The outcome of the first two concepts is to make schools and teachers take a pragmatic and effect based views of their profession and process.

The emphasis on results and measurement by testing has restricted teachers time and input to focus on ways of achieving the results which in turn causes teachers to teach for exams.

The outcome is we now have students who know how to pass exams but not to think. Not surprising really?

The use of the business model and cultures on education has driven the pursuit of business, economic and fiscal goals above goals based on moral, cultural and human improvement and values.

Lastly, test accountability and the above models have created a fear of being punishment amongst teachers and schools and diverted attention from teaching to avoiding penalties, a real corporate malaise that destroys freedom and creativity.

Pasi goes on to say that none of these ideas have been adopted in Finland where they would rather promote the creativity of teachers, students and the overall happiness and achievements of students.

Needless, to say they score highly on academic scales such as PISA.

Here, however, I start to disagree, I think that he is oversimplifying the issues.

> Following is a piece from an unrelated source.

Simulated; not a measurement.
{"series": "Loss of L from Ni(CO)3L as a neutral molecule, in the gas", "what_changes": "the ligand L", "about": "These values are gathered from the members' own records, and the series may have further members that aren't given here. A pair of members is compared in the methods that have both. The methods disagree on it if two put it in opposite orders, each by more than any stated margin, and it's otherwise too close to tell if one is within that margin. Signs are counted likewise. A percentage is null where the mean size is within the margin. Agreement between methods doesn't show that they're right.", "quantities": [{"quantity": "the reaction's enthalpy at 298 K, in kJ/mol", "methods_and_checks": ["Single points, in Gaussian bases, on PBE0-D3(BJ) structures, with shared vibrational and spin–orbit terms. CCSD(T) is in a triple-zeta basis, with MP2's correction to quadruple zeta. A member may never have been made. The check that follows covers only the members that are marked as within it. On 25 measured binding enthalpies of neutral ligands (mostly CO on transition metals, and amines and ethers on group 13), ωB97M-V is off by a mean of 13 kJ/mol (12%), and misses the marks that were set beforehand."], "members": [{"member": "Ni(C2H4)(CO)3 (L = C2H4, ethylene)", "note": "It's within the check.", "ωB97M-V": 62.3, "PBE0-D3(BJ)": 69.2, "r²SCAN-D4": 87.3, "ωB97M(2)": 112.3, "CCSD(T)": 85.5}, {"member": "Ni(vtms)(CO)3 (L = vtms, vinyltrimethylsilane)", "note": "It's within the check. ωB97M-V's reaction energy is 27 kJ/mol below CCSD(T)'s 106 (both electronic), so the main value is unsure.", "ωB97M-V": 72.1, "PBE0-D3(BJ)": 77.9, "r²SCAN-D4": 96.0, "ωB97M(2)": 126.0, "CCSD(T)": 99.3}, {"member": "Ni(C2Me2)(CO)3 (L = C2Me2, 2-butyne)", "note": "It's within the check.", "ωB97M-V": 51.6, "PBE0-D3(BJ)": 56.7, "r²SCAN-D4": 75.8, "ωB97M(2)": 101.3, "CCSD(T)": 75.8}, {"member": "Ni(CO)4 (L = CO, carbonyl)", "note": "It's within the check. ωB97M-V's reaction energy is 29 kJ/mol below CCSD(T)'s 131 (both electronic), so the main value is unsure. Its own record has more doubts. In PBE0-D3(BJ), Ni(CO)4 lies at a step in D3's energy, where the metal's dispersion coefficients switch with its coordination number. That can hold a structure like a wall, and falsely stiffen a vibration, and so move the reaction's enthalpy in every method. With ωB97M-V's structures and vibrations, which have no D3, that enthalpy in ωB97M-V goes from 95 to 96 kJ/mol, a change of 1%.", "ωB97M-V": 95.4, "PBE0-D3(BJ)": 111.9, "r²SCAN-D4": 137.7, "ωB97M(2)": 157.2, "CCSD(T)": 124.8}, {"member": "Ni(CO)3(N2) (L = N2, dinitrogen)", "note": "It's within the check. In PBE0-D3(BJ), Ni(CO)3(N2) lies at a step in D3's energy, where the metal's dispersion coefficients switch with its coordination number. That can hold a structure like a wall, and falsely stiffen a vibration, and so move the reaction's enthalpy in every method. With ωB97M-V's structures and vibrations, which have no D3, that enthalpy in ωB97M-V goes from 17 to 18 kJ/mol.", "ωB97M-V": 17.3, "PBE0-D3(BJ)": 28.2, "r²SCAN-D4": 50.6, "ωB97M(2)": 71.3, "CCSD(T)": 40.9}, {"member": "Ni(CO)3(CNMe) (L = CNMe, methyl isocyanide)", "note": "It's within the check. ωB97M-V's reaction energy is 34 kJ/mol below CCSD(T)'s 147 (both electronic), so the main value is unsure. In PBE0-D3(BJ), Ni(CO)3(CNMe) lies at a step in D3's energy, where the metal's dispersion coefficients switch with its coordination number. That can hold a structure like a wall, and falsely stiffen a vibration, and so move the reaction's enthalpy in every method. With ωB97M-V's structures and vibrations, which have no D3, that enthalpy in ωB97M-V goes from 106 to 107 kJ/mol, a change of 1%.", "ωB97M-V": 106.3, "PBE0-D3(BJ)": 123.1, "r²SCAN-D4": 147.2, "ωB97M(2)": 174.5, "CCSD(T)": 140.3}, {"member": "Ni(CO)3(PF3) (L = PF3, trifluorophosphine)", "note": "It's within the check. The DFT code warned of Ni(CO)3(PF3) in CCSD(T) (failed full ci check), so that method's value is less sure. In PBE0-D3(BJ), Ni(CO)3(PF3) lies at a step in D3's energy, where the metal's dispersion coefficients switch with its coordination number. That can hold a structure like a wall, and falsely stiffen a vibration, and so move the reaction's enthalpy in every method. With ωB97M-V's structures and vibrations, which have no D3, that enthalpy in ωB97M-V stays at 103 kJ/mol.", "ωB97M-V": 102.7, "PBE0-D3(BJ)": 110.4, "r²SCAN-D4": 129.1, "ωB97M(2)": 150.5, "CCSD(T)": 126.8}, {"member": "Ni(CO)3(PH3) (L = PH3, phosphine)", "note": "It's within the check. The DFT code warned of Ni(CO)3(PH3) in CCSD(T) (failed full ci check), so that method's value is less sure. In PBE0-D3(BJ), Ni(CO)3(PH3) lies at a step in D3's energy, where the metal's dispersion coefficients switch with its coordination number. That can hold a structure like a wall, and falsely stiffen a vibration, and so move the reaction's enthalpy in every method. With ωB97M-V's structures and vibrations, which have no D3, that enthalpy in ωB97M-V stays at 84 kJ/mol.", "ωB97M-V": 83.6, "PBE0-D3(BJ)": 95.4, "r²SCAN-D4": 110.3, "ωB97M(2)": 135.7, "CCSD(T)": 105.7}, {"member": "Ni(CO)3(PMe3) (L = PMe3, trimethylphosphine)", "note": "It's within the check. ωB97M-V's reaction energy is 27 kJ/mol below CCSD(T)'s 159 (both electronic), so the main value is unsure. Its own record has more doubts. In PBE0-D3(BJ), Ni(CO)3(PMe3) lies at a step in D3's energy, where the metal's dispersion coefficients switch with its coordination number. That can hold a structure like a wall, and falsely stiffen a vibration, and so move the reaction's enthalpy in every method. With ωB97M-V's structures and vibrations, which have no D3, that enthalpy in ωB97M-V goes from 125 to 126 kJ/mol, a change of 1%.", "ωB97M-V": 125.1, "PBE0-D3(BJ)": 140.5, "r²SCAN-D4": 159.0, "ωB97M(2)": 183.7, "CCSD(T)": 151.6}, {"member": "Ni(CO)3(PEt3) (L = PEt3, triethylphosphine)", "note": "It's within the check. ωB97M-V's reaction energy is 27 kJ/mol below CCSD(T)'s 171 (both electronic), so the main value is unsure. Its own record has more doubts. In PBE0-D3(BJ), Ni(CO)3(PEt3) lies at a step in D3's energy, where the metal's dispersion coefficients switch with its coordination number. That can hold a structure like a wall, and falsely stiffen a vibration, and so move the reaction's enthalpy in every method. With ωB97M-V's structures and vibrations, which have no D3, that enthalpy in ωB97M-V goes from 136 to 137 kJ/mol, a change of 1%.", "ωB97M-V": 136.3, "PBE0-D3(BJ)": 151.7, "r²SCAN-D4": 169.2, "ωB97M(2)": 194.5, "CCSD(T)": 163.0}, {"member": "Ni(CO)3(NH3) (L = NH3, ammine)", "note": "It's within the check. The DFT code warned of Ni(CO)3(NH3) in CCSD(T) (failed full ci check), so that method's value is less sure.", "ωB97M-V": 53.3, "PBE0-D3(BJ)": 60.2, "r²SCAN-D4": 78.7, "ωB97M(2)": 102.8, "CCSD(T)": 74.4}, {"member": "Ni(CO)3(NMe3) (L = NMe3, trimethylamine)", "note": "It's within the check. ωB97M-V's reaction energy is 30 kJ/mol below CCSD(T)'s 105 (both electronic), so the main value is unsure. Its own record has more doubts.", "ωB97M-V": 66.0, "PBE0-D3(BJ)": 68.7, "r²SCAN-D4": 90.4, "ωB97M(2)": 120.4, "CCSD(T)": 96.0}, {"member": "Ni(CO)3(py) (L = py, pyridine)", "note": "It's within the check. ωB97M-V's reaction energy is 28 kJ/mol below CCSD(T)'s 98 (both electronic), so the main value is unsure.", "ωB97M-V": 63.3, "PBE0-D3(BJ)": 70.6, "r²SCAN-D4": 92.4, "ωB97M(2)": 120.8, "CCSD(T)": 91.5}, {"member": "Ni(CO)3(NCMe) (L = NCMe, acetonitrile)", "note": "It's within the check. ωB97M-V's reaction energy is 26 kJ/mol below CCSD(T)'s 80 (both electronic), so the main value is unsure. In PBE0-D3(BJ), Ni(CO)3(NCMe) lies at a step in D3's energy, where the metal's dispersion coefficients switch with its coordination number. That can hold a structure like a wall, and falsely stiffen a vibration, and so move the reaction's enthalpy in every method. With ωB97M-V's structures and vibrations, which have no D3, that enthalpy in ωB97M-V stays at 49 kJ/mol.", "ωB97M-V": 48.5, "PBE0-D3(BJ)": 58.3, "r²SCAN-D4": 80.0, "ωB97M(2)": 107.9, "CCSD(T)": 74.6}, {"member": "Ni(CO)3(OH2) (L = OH2, aqua)", "note": "It's within the check.", "ωB97M-V": 16.9, "PBE0-D3(BJ)": 18.7, "r²SCAN-D4": 35.7, "ωB97M(2)": 47.9, "CCSD(T)": 27.3}, {"member": "Ni(CO)3(thf) (L = thf, tetrahydrofuran)", "note": "It's within the check.", "ωB97M-V": 33.9, "PBE0-D3(BJ)": 34.5, "r²SCAN-D4": 53.6, "ωB97M(2)": 75.3, "CCSD(T)": 54.8}, {"member": "Ni(CO)3(SMe2) (L = SMe2, dimethyl sulfide)", "note": "It's within the check. In PBE0-D3(BJ), Ni(CO)3(SMe2) lies at a step in D3's energy, where the metal's dispersion coefficients switch with its coordination number. That can hold a structure like a wall, and falsely stiffen a vibration, and so move the reaction's enthalpy in every method. With ωB97M-V's structures and vibrations, which have no D3, that enthalpy in ωB97M-V goes from 71 to 72 kJ/mol, a change of 1%.", "ωB97M-V": 71.2, "PBE0-D3(BJ)": 81.9, "r²SCAN-D4": 99.4, "ωB97M(2)": 123.8, "CCSD(T)": 94.5}], "agreement": {"margin": 4.0, "all methods": {"on_each_member's_sign": {"agree": 17, "disagree": 0}, "on_each_pair's_order": {"agree": 121, "disagree": 2, "too_close_to_tell": 13}}, "PBE0-D3(BJ) against ωB97M-V": {"on_each_member's_sign": {"agree": 17, "disagree": 0}, "on_each_pair's_order": {"agree": 126, "disagree": 0, "too_close_to_tell": 10}, "mean_difference": 8.95, "mean_absolute_difference_as_percent_of_the_mean_size": 12.6, "mean_absolute_difference_in_changes_between_members_as_percent_of_their_mean_size": 15.0}, "r²SCAN-D4 against ωB97M-V": {"on_each_member's_sign": {"agree": 17, "disagree": 0}, "on_each_pair's_order": {"agree": 124, "disagree": 1, "too_close_to_tell": 11}, "mean_difference": 28.6, "mean_absolute_difference_as_percent_of_the_mean_size": 40.4, "mean_absolute_difference_in_changes_between_members_as_percent_of_their_mean_size": 18.6}, "ωB97M(2) against ωB97M-V": {"on_each_member's_sign": {"agree": 17, "disagree": 0}, "on_each_pair's_order": {"agree": 123, "disagree": 2, "too_close_to_tell": 11}, "mean_difference": 52.9, "mean_absolute_difference_as_percent_of_the_mean_size": 74.6, "mean_absolute_difference_in_changes_between_members_as_percent_of_their_mean_size": 22.8}, "CCSD(T) against ωB97M-V": {"on_each_member's_sign": {"agree": 17, "disagree": 0}, "on_each_pair's_order": {"agree": 123, "disagree": 0, "too_close_to_tell": 13}, "mean_difference": 24.8, "mean_absolute_difference_as_percent_of_the_mean_size": 34.9, "mean_absolute_difference_in_changes_between_members_as_percent_of_their_mean_size": 13.5}}}, {"quantity": "the length of the bond that breaks, in Å", "methods_and_checks": ["Relaxed in PBE0-D3(BJ), in the DFT code. On 33 measured gas-phase bond lengths, PBE0-D3(BJ) is off by a mean of 0.009 Å (0.5%), and passes the marks that were set beforehand."], "members": [{"member": "Ni(CO)4 (L = CO, carbonyl)", "PBE0-D3(BJ)": 1.805}, {"member": "Ni(CO)3(N2) (L = N2, dinitrogen)", "PBE0-D3(BJ)": 1.919}, {"member": "Ni(CO)3(CNMe) (L = CNMe, methyl isocyanide)", "PBE0-D3(BJ)": 1.855}, {"member": "Ni(CO)3(PF3) (L = PF3, trifluorophosphine)", "PBE0-D3(BJ)": 2.098}, {"member": "Ni(CO)3(PH3) (L = PH3, phosphine)", "PBE0-D3(BJ)": 2.191}, {"member": "Ni(CO)3(PMe3) (L = PMe3, trimethylphosphine)", "PBE0-D3(BJ)": 2.198}, {"member": "Ni(CO)3(PEt3) (L = PEt3, triethylphosphine)", "PBE0-D3(BJ)": 2.204}, {"member": "Ni(CO)3(NH3) (L = NH3, ammine)", "PBE0-D3(BJ)": 2.103}, {"member": "Ni(CO)3(NMe3) (L = NMe3, trimethylamine)", "PBE0-D3(BJ)": 2.131}, {"member": "Ni(CO)3(py) (L = py, pyridine)", "PBE0-D3(BJ)": 2.058}, {"member": "Ni(CO)3(NCMe) (L = NCMe, acetonitrile)", "PBE0-D3(BJ)": 1.955}, {"member": "Ni(CO)3(OH2) (L = OH2, aqua)", "PBE0-D3(BJ)": 2.26}, {"member": "Ni(CO)3(thf) (L = thf, tetrahydrofuran)", "PBE0-D3(BJ)": 2.164}, {"member": "Ni(CO)3(SMe2) (L = SMe2, dimethyl sulfide)", "PBE0-D3(BJ)": 2.28}]}]}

There is no doubt that by not taking these measures the Finnish education system offers good ‘control’ of what might have happened if we had not gone in this direction.

But I would propose three things;

  1. First they are doing well because they have an advanced culture in and so the education system and its achievements are part of a wider social success
  2. Second that they are also facing problems in common with other education systems
  3. Third that the motivation of students comes from independence, relevant factual teaching context and understanding how learning helps them to achieve their individual goals

While it is interesting to analyse why we are where we are, the problems caused by the policies above are only part of the picture.

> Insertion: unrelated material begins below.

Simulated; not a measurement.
{"formula": "CaSbTe2F", "space_group": "P4/nmm", "property": "band gap", "method": {"name": "HSE06, without phonons or spin–orbit coupling, but for the values that name the coupling", "program": "dft", "known_error": "In our tests HSE06 closed several narrow gaps, of up to 0.3 eV, and an optical one of 0.75 eV. A zero can also be false where the real crystal has a lower symmetry."}, "notes": ["The calculation keeps the crystal's symmetry, so it could miss a gap that needs orbitals or charges to order, or atoms to pair."], "caution": "The crystal's structure or ground state is in some doubt; see the notes after the results.", "values": {"band_gap_eV": 0.0, "band_gap_with_spin_orbit_eV": 0.0}, "structure": {"origin_choice": 2, "cell": {"a": 4.192, "c": 15.173}, "sites": [["Ca", "2c", 0.25, 0.25, 0.0797], ["Sb", "2c", 0.25, 0.25, 0.6404], ["Te", "2c", 0.25, 0.25, 0.3959], ["Te", "2c", 0.25, 0.25, 0.8222], ["F", "2a", 0.75, 0.25, 0]], "relaxed_in": "r²SCAN+rVV10", "starting_structure": "a guess, made by putting other elements into a structure that a learned potential had relaxed, and scaling its cell"}, "ground_state": {"method": "r²SCAN+rVV10", "program": "dft", "energy_above_hull_meV_per_atom": 77, "band_gap_eV": 0.0, "band_gap_with_spin_orbit_eV": 0.0, "magnetic_order": "none"}, "notes_on_the_results": {"notes": ["The bands touch, cross or nearly do, so any gap is under 0.05 eV.", "The band edges aren't followed once the gap has closed, so how far the bands overlap or have crossed is unknown.", "When HSE06 is made self-consistent with spin–orbit coupling, any gap is still under 0.05 eV.", "The remaining notes are on the crystal's structure and ground state.", "The ground state's bands, in r²SCAN+rVV10, touch or overlap only slightly, and that functional can close a real gap."]}, "run_times": {"this_property": ["HSE06 single point with band energies (10 atoms, 98 k-points, bands at 7 k-points): 54 s on 16 vCPUs (AMD EPYC).", "HSE06+SOC single point with band energies (10 atoms, 98 k-points, bands at 1 k-point): 3.3 min on 32 vCPUs (AMD EPYC).", "Together these used 2.0 vCPU-hours."]}}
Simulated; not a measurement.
{"formula": "BaCu2O2", "space_group": "I4_1/amd", "property": "point defect", "of": {"defect": "Dy on Cu's site"}, "method": {"name": "r²SCAN supercell at one k-point, searched from several starting structures in PBEsol, corrected for its size, and set against HSE06's band edges, with the 4f electrons of Dy held in the core, as many as Dy³⁺ has", "program": "VASP 6.6.1, with our DFT code for the band edges and the permittivity, and pydefect 0.10.1 for the correction", "known_error": "This sort of defect wasn't checked systematically, but donors' levels deeper than 0.1 eV were 0.4 eV from measured ones on average, and anion vacancies' 0.6 eV; any level at which the 4f shell of Dy gains or loses an electron is missing, and so is any charge that needs one; formation energies were 0.5 eV off for Schottky and Frenkel pairs, nearly all in halides, and a like calculation of neutral oxygen vacancies was 0.8 eV off."}, "notes": ["Charges from +2 to 0 were calculated, in a supercell of 50 atoms whose images lie 10.0 Å apart. There, at one mean-value k-point, away from Γ, VASP relaxed nine defect structures with PBEsol, and then, with r²SCAN, the best at each charge that the defect held. A relaxation stops, often at its first step in the second functional, once it is predicted to gain under 4 meV more in the first or 8 meV in the second, and that gain is counted. One that runs out of steps may have up to 50 meV left. The size correction (after Kumagai and Oba) uses a static permittivity of 11.0 to 16.5 by axis.", "O₂ is taken as no richer than at 1000 K and 1 bar, and all else is at 0 K.", "The remaining notes are on the crystal's structure and ground state.", "r²SCAN puts Cu's and Ag's filled d levels too high, so such a compound's gap is typically 0.8 to 1.5 eV too narrow, and can close."], "caution": "Some of these results are doubtful; see the notes after them.", "values": {"host_band_gap_eV": 2.58, "stable_charges": [2, 1, 0], "further_charges_may_be_stable": true, "transition_levels": [{"charges": "+2/+1", "above_valence_band_eV": 1.69, "below_conduction_band_eV": 0.89}, {"charges": "+1/0", "above_valence_band_eV": 2.07, "below_conduction_band_eV": 0.52}], "formation_energy_with_fermi_level_at_valence_band_top_eV": {"+2": 0.48, "+1": 2.17, "0": 4.23}, "formation_energy_with_fermi_level_in_mid_gap_eV": 3.06, "growth_for_these_energies": {"favours_the_defect": "most", "chemical_potentials_from_elements_at_0_K_eV": {"Dy": -7.12, "Cu": 0.0}, "in_equilibrium_with": ["elemental Cu", "solid Ba₂CuO₃ from the Materials Project", "solid BaDy₂CuO₅ from the Materials Project"]}, "unpaired_electrons_outside_4f_shells": {"+2": 0, "+1": 1, "0": 0}, "capture_of_a_carrier": {"charge_before": 1, "captures": "hole", "zero_phonon_line_eV": 1.69, "relaxation_energy_eV": 0.39, "mean_phonon_energy_meV": 43, "huang_rhys_factor": 8.9, "classical_barrier_to_nonradiative_capture_eV": 1.1, "emission_peak_if_radiative_eV": 1.3, "emission_width_at_300_K_eV": 0.37}}, "structure": {"origin_choice": 2, "cell": {"a": 5.729, "c": 10.033}, "sites": [["Ba", "4a", 0, 0.75, 0.125], ["Cu", "8d", 0, 0, 0.5], ["O", "8e", 0, 0.25, 0.1372]], "relaxed_in": "r²SCAN", "starting_structure": "a measured one from the Crystallography Open Database"}, "ground_state": {"method": "r²SCAN", "program": "our DFT code", "energy_above_hull_meV_per_atom": 0, "magnetic_order": "none"}, "notes_on_the_results": {"notes": ["Aligned by the mean electrostatic potential, HSE06's valence-band top lies 0.84 eV below r²SCAN's, and its conduction-band bottom 0.18 eV above r²SCAN's, whose gap is 1.56 eV with the supercell's settings. Unless it is said below, a deep level stays put while those edges move, so its depth changes by that edge's shift.", "At a charge of +2, it has 5 O at 2.14 to 2.43 Å, where Cu had 2 O at 1.83 Å, and lies 1.5 Å off the site, and 4 Cu atoms have moved 0.8 to 1.0 Å off their sites. At a charge of +1, with one unpaired electron and 78% of the atoms' spin on four Cu and two O, it has 5 O at 2.15 to 2.46 Å, where Cu had 2 O at 1.83 Å, and lies 1.4 Å off the site, and 4 Cu atoms have moved 0.8 to 1.0 Å off their sites. At a charge of 0, it has 5 O at 2.10 to 2.49 Å, where Cu had 2 O at 1.83 Å, and lies 1.5 Å off the site, and one O atom has moved 1.0 Å towards the defect's site.", "At a charge of +1 the defect can capture a hole from the valence-band top, which frees 1.69 eV. The atoms then move, by 3.1 amu^½ Å in mass-weighted distance, and give 0.39 eV to phonons, so the emission peaks at 1.30 eV. Of that relaxation, 0.15 eV is the correction for the cell's size, mostly for the ions' polarisation beyond it. The motion and its forces are only those within the cell. By the forces that set off that motion, the phonons' mean energy is 43 meV, and so the Huang–Rhys factor is 8.9. That makes the band 0.30 eV wide at half its height in the cold, and 0.37 eV at 300 K. The two states' parabolas cross 1.1 eV up, which is the classical barrier to capture without light. Any error in HSE06's gap passes into these energies. Stiff modes rule the phonons' mean energy, so the Huang–Rhys factor is a lower bound. This isn't the light of a transition within Dy's own d or f shells, which wasn't calculated. In our tests in GaN, this method's emission peaks were 0.15 to 0.9 eV too low.", "The 4f electrons of Dy are held in the core, so any band edge, level or trapping that they would bring is left out. No run was made at a negative charge, since the search stops where PBEsol shows no level of the defect's own for more electrons, so such a state isn't ruled out.", "Only the nearest neighbours are listed, so longer bonds may be left out. HSE06 often makes so wide a gap too narrow, by a few tenths of an eV or, in the widest, by over 2 eV, so levels may lie further from one edge or both than is given, and one just inside the true gap may be missed. The edges' error also passes into the formation energies of charged states, and of those with a shallow or localised carrier."]}, "run_times": {"this_property": ["Our DFT code, r²SCAN single point (10 atoms, 75 k-points): 9 s on 4 vCPUs (Intel Xeon Platinum 8259CL).", "Our DFT code, HSE06 single point (10 atoms, 75 k-points): 19 s on 16 vCPUs (AMD EPYC).", "Our DFT code, r²SCAN single point with band energies (10 atoms, 5×5×5 k-mesh, bands at 4 k-points): 8 s on 4 vCPUs (AMD EPYC).", "Our DFT code, r²SCAN DFPT Γ-point phonons, permittivity and Born charges with their ground state (10 atoms, 5×5×5 k-mesh, 5×5×5 k-mesh for the density and further k-points of its own for the field's response): 31 s on 16 vCPUs (AMD EPYC).", "pydefect, finite-size charge corrections, 9 runs: 2 to 3 s each on 4 vCPUs (AMD EPYC), summing to 22 s.", "Its runs, timed or not, include those on the perfect crystal, and any on an element, but not those behind its hull of competing phases."]}}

The main issues are and will remain as follows

  1. Central control of education policy and curricula
  2. The fear of change and innovation in teachers and schools
  3. Not understanding what the overall goals of education are
  4. Not understanding how to engage with online learning and commerce
  5. Not teaching teachers new skills because of the lack of strategic vision
  6. Not putting teachers and students at the centre of the process

So it’s interesting to look back and assess where we’ve come from only if it helps us to look forward.

As Einstien said, ‘ We cannot solve our problems with the same thinking we used when we created them.’

Albert Einstein

Funny, I keep finding myself coming back to this quote again and again.

So let’s look forward and think creatively about this problem and come up with new solutions!